File:Nekyia Staatliche Antikensammlungen 1494 n2.jpg





Verbs

do

the heavy

lifting.





Nekuia: Persephone supervising Sisyphus pushing his rock in the Underworld
: side A of Attic black-figure amphora, c. 530 BC, found at Vulci (Staatliche Antikensammlungen, Munich)

6 comments:

TC said...

It's always good to keep active.

And that hill feels pretty steep.

Or you could just never move at all, I suppose.

For example: the most static book ever written.

Stu said...

Wow, a verbless novel?

I must admit, I'm curious... keeping that up for 223 pages must've been a challenge. And probably a challenge to read too.

TC said...

Stu,

I too was made curious by the thought and depressed by the implications as well as the execution. As verbs are the life of any party of sentences, 'twould seem leaving out the verbs would be the ultimate partykiller. And so it proves with the performance in question.

There have been various experiments in working without certain parts of speech. My favourite novelist in English, Henry Green, assiduously dropped out most of the articles in his novel about factory workers, Living. The clipped speech of the people he was writing about obviously influenced this experiment.

I find most programmatic experimental works deadly dull, though.

There is a form which determinedly avoids certain letters of the alphabet, called the lipogram (from the Greek: lipogrammatos==missing letter). The best known (and first) lipogrammatic novel is Gadsby: Champion of Youth, by Ernest Vincent Wright, 1939. It is written without the use of the letter "e". Indeed a rather sterile and humourless feat, and as such, of course, thoroughly unreadable.

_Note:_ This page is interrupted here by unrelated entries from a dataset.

DFT results

Task: estimate the r2SCAN meta-GGA result for Hf2Ti2CN3 [Cm] (+0.8% biaxial strain in the (001) plane).
Answer: density of states within about 0.2 eV of the Fermi level 0.353 states/eV per atom, energy relative to the unstrained cell 2.338 meV/atom and mean in-plane stress, positive in tension 4.488 GPa

Q: What does r2SCAN meta-GGA give for Zr2N2S [P63/mmc] (-3% uniaxial strain along [1-100]) (remark: without LO-TO splitting)?
A: The highest zone-center phonon frequency is 641 cm⁻¹.

Q: What does DFT-LDA give for CdO (cadmium oxide) [P4/nmm]?
A: The lowest optical phonon at the zone centre (negative if imaginary) is -204.7 cm⁻¹.

Task: estimate the PBE+D3(BJ) result for HfZrS3Se [P3m1] (+2.4% biaxial strain in the (0001) plane) (remark: without LO-TO splitting).
Answer: highest zone-center phonon frequency 315 cm⁻¹

Task: estimate the DFT (PBE) result for BaSnHf$_{2}$O$_{6}$ (barium tin hafnium oxide) [Amm2] (+1% uniaxial strain along [100]).
Answer: longest distance from Ba to its first shell of neighbours 3.082 Å and mean transverse strain -0.226 %

Q: What does PET-OMat-S (machine-learned potential) give for InGa4Sb5 [R3m] (+2% biaxial strain in the (0001) plane, other dimensions held)?
A: The energy relative to the unstrained cell is 7.345 meV/atom and the mean in-plane stress, positive in tension is 1.827 GPa.

Task: estimate the SevenNet-l3i5 (machine-learned potential) result for InGaS$_{2}$ (indium gallium sulfide) [I222].
Answer: formation energy -0.5 eV per atom

Q: What does SevenNet-0 (machine-learned potential) give for CuBiF4 [R-3m]?
A: The lowest optical phonon at the zone centre (negative if imaginary) is -74.02 cm⁻¹.

Q: What does DFT (PBE) give for h-Al$_{2}$Ti (-2.4% biaxial strain in the (001) plane) (remark: without LO-TO splitting)?
A: The highest zone-center phonon frequency is 366 cm⁻¹.

Q: What does DFT (PBEsol) give for the Ag-Cu-Sn compound Ag$_{2}$CuSn [Pmm2] (-0.8% biaxial strain in the (001) plane) (remark: doubtful)?
A: The energy relative to the unstrained cell is 0.792 meV/atom.

Task: estimate the DFT-LDA result for NbW$_{2}$MoS$_{8}$ (niobium tungsten molybdenum sulfide) [P3m1] (remark: doubtful).
Answer: density of states within about 0.4 eV of the Fermi level 0.187 states/eV per atom

Task: estimate the DFT (PBEsol) result for BaSrTa$_{2}$O$_{6}$ (barium strontium tantalum oxide) [Amm2].
Answer: volume 13 Å³ per atom

Task: estimate the PW91 result for GeSi$_{2}$ [Imm2] (+1.6% biaxial strain in the (001) plane).
Answer: energy relative to the unstrained cell 5.059 meV/atom and mean in-plane stress, positive in tension 2.309 GPa

Q: What does PET-OMat-S (machine-learned potential) give for NiPdGeSi [P2$_{1}$/m] (remark: without LO-TO splitting)?
A: The highest zone-center phonon frequency is 341 cm⁻¹.

Task: estimate the DFT (PBE) result for the Ta-Co-Ni-Al compound TaCoNiAl [P4mm].
Answer: density 10.37 g/cm³, mean distance to the nearest neighbour 2.519 Å, lattice constant a 2.796 Å, lattice constant c 6.672 Å and mean distance from the Ta site to its 14 nearest neighbours 2.821 Å

Task: estimate the GLLB-SC result for HfSi$_{2}$O$_{6}$ [C222].
Answer: calculated smallest direct gap 9.418 eV

Q: What does DFT (PBE) give for La$_{2}$AlGaO$_{6}$ (lanthanum aluminum gallium oxide) [R$\bar{3}$] (remark: doubtful)?
A: The hole mass (harmonic mean over directions) is 1.671 m_e.

Q: What does DFT (PBEsol) give for MgZnO$_{2}$ (magnesium zinc oxide) [Cm] (Cm order with 56% unlike pairs)?
A: The volume is 12 Å³ per atom.

Q: What does DFT (PBEsol) give for Mg$_{6}$Cd$_{2}$S$_{5}$Se$_{3}$ [P3m1]?
A: The volume is 24 Å³ per atom.

Q: What does BLYP give for Zr$_{3}$CN$_{2}$ [C2/m] (remark: doubtful: it includes the strain energy of another functional's geometry)?
A: The formation energy is -1.7 eV per atom.

Q: What does PBE+U give for CrPbGeO$_{5}$ [C2/c]?
A: The formation energy is -1.9 eV per atom.

Q: What does DFT (PBEsol) give for cubic SrF$_{2}$ [Fm$\bar{3}$m] (-0.8% biaxial strain in the (110) plane)?
A: The energy relative to the unstrained cell is 1.046 meV/atom and the mean in-plane stress, positive in tension is -1.034 GPa.

Q: What does WC give for Sr2MgB2S6 [C2/m]?
A: The formation energy is -1.3 eV per atom.

Q: What does GW (G₀W₀@PBE) give for Cs$_{2}$BrI [P4/mmm]?
A: The calculated smallest direct gap is 5.845 eV.

Task: estimate the HSE06@PBE result for cubic AlLaO$_{3}$ (+1.2% biaxial strain in the (111) plane).
Answer: calculated smallest direct gap 5.232 eV
When unstrained AlLaO3 (perovskite, R-3c) is measured, the band gap is 5.6 eV.

Q: What does vdW-DF-cx give for RhCuAl4 [P4/mmm] (remark: doubtful: it includes the strain energy of another functional's geometry)?
A: The formation energy is -0.3 eV per atom.

Q: What does CHGNet 0.3.0 (machine-learned potential) give for BaSrTi$_{2}$O$_{6}$ (barium strontium titanium oxide) [Fm$\bar{3}$m] (+3% uniaxial strain along [111])?
A: The lowest optical phonon at the zone centre (negative if imaginary) is -216.8 cm⁻¹.

Q: What does DFT (PBEsol) give for HfZr$_{2}$TiSi$_{4}$ (hafnium zirconium titanium silicide) [Pmm2] (at 9 GPa)?
A: The density of states within about 0.2 eV of the Fermi level is 0.467 states/eV per atom.

Q: What does r²SCAN+rVV10 give for MoCrO6 [Amm2]?
A: The hole mass (harmonic mean over directions) is 1.466 m_e.

Task: estimate the mBJ result for α-PbO2-type SnO2 [Pbcn] (-0.75% uniaxial strain along [100]).
Answer: calculated smallest direct gap 2.965 eV
When SnO2 (Pbcn) is measured, the band gap is 3.74 eV (film, optical transmission).

Q: What does DFT-LDA give for Ge4S5Se3 [P3m1] (+1.2% shear strain between [1-100] and [0001])?
A: The density of states within about 0.4 eV of the Fermi level is 0.204 states/eV per atom.

Q: What does DFT (PBEsol) give for CsAg$_{2}$In$_{2}$As$_{3}$ (cesium silver indium arsenide) [P$\bar{4}$m2] (-0.75% biaxial strain in the (001) plane)?
A: The volume is 26 Å³ per atom.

The doggedly experimental French novelist Georges Perec, obviously influenced by Wright, wrote another "e"-less novel, La Disparition (The Void), 1969.

(There are further examples of this sort of thing, unfortunately...)

Curtis Roberts said...

I was reminded of this poem today, looked it up and checked your link to the verbless novel. Good grief. I love this short poem (and its companions also) and the picture.

TC said...

Many thanks, Curtis. I've been tinkering with these particular bits of moveable type for about forty years now. (You'd think they'd get lighter.)

Marie W said...

(What a headache it must be for the translator of that book without E's. Or without verbs!)
This might be my favourite one of this ingenious series of wor(l)d class delights . Verbs rock.